Work required:
Each line of the data below either holds "calculated" or does not. Report how many do, and only that.
_ _ _ _ _
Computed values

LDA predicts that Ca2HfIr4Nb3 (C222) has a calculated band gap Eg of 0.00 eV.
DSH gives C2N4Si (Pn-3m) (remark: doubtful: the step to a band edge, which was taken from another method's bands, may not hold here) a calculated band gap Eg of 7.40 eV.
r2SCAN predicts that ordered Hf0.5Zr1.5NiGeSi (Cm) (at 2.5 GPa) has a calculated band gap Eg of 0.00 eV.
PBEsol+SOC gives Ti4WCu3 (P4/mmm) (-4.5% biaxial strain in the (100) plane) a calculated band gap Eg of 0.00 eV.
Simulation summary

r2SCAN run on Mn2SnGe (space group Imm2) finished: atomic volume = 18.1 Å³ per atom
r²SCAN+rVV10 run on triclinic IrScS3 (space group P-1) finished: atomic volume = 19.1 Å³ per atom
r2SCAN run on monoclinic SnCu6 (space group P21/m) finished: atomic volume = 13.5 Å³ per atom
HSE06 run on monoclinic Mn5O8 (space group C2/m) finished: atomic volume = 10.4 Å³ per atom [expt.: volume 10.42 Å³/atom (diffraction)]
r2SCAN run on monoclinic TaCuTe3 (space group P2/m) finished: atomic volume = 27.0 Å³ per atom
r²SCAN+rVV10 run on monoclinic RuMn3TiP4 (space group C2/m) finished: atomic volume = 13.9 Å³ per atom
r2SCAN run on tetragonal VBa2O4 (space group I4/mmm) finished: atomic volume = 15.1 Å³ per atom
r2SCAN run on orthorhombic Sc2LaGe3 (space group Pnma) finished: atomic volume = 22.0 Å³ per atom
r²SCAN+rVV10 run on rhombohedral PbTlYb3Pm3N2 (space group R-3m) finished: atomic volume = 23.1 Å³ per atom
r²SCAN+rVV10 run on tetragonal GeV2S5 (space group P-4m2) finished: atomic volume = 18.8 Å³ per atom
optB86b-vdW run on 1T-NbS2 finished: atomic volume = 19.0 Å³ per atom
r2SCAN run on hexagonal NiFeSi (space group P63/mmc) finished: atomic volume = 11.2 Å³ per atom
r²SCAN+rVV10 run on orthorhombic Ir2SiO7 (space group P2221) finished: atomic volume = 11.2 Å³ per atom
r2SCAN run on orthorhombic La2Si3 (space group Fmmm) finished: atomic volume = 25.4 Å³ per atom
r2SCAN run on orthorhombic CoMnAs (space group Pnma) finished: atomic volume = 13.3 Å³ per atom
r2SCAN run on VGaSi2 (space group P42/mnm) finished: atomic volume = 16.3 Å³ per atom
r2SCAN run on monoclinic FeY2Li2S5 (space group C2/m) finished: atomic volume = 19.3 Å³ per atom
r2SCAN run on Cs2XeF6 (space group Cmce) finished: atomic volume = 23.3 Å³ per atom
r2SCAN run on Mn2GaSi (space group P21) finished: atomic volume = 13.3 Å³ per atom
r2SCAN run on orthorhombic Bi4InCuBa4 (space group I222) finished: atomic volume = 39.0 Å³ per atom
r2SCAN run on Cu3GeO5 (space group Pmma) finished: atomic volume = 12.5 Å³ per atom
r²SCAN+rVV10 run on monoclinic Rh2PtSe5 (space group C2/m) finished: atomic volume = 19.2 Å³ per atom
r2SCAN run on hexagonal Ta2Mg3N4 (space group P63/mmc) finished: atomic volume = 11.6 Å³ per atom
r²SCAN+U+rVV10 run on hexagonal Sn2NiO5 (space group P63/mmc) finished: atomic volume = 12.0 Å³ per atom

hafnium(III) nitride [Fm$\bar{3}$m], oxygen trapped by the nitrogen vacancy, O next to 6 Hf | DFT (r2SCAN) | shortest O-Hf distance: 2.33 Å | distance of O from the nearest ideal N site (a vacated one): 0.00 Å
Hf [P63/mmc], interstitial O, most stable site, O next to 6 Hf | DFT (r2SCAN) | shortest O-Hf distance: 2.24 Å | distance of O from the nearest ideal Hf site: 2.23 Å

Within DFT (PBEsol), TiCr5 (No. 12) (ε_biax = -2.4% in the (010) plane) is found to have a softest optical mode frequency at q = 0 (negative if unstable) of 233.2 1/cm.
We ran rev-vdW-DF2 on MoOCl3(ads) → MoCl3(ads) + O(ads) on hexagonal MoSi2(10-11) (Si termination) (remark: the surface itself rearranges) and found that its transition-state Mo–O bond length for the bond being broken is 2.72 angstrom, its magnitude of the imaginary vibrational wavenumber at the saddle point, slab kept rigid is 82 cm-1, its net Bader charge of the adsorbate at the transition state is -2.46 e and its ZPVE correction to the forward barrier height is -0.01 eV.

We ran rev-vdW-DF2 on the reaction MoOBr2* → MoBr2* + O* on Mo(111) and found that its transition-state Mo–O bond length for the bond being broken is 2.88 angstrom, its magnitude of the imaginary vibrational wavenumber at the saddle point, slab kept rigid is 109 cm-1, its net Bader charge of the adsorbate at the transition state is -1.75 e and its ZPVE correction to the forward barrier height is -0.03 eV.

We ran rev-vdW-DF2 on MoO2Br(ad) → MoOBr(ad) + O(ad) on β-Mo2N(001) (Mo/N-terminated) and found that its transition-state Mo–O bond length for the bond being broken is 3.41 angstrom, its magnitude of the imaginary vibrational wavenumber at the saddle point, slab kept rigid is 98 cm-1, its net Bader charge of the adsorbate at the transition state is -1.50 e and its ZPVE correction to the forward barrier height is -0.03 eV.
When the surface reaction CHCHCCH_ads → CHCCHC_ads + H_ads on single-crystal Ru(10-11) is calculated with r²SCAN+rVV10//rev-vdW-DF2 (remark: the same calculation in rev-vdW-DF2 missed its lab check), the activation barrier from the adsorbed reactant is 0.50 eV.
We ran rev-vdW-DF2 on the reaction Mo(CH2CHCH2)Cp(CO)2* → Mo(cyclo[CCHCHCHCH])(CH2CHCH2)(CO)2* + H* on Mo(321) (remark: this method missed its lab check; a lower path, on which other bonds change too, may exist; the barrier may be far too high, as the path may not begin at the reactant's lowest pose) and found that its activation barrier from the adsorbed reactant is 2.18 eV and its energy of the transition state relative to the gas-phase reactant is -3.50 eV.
_ _ _ _ _
Written reply:
5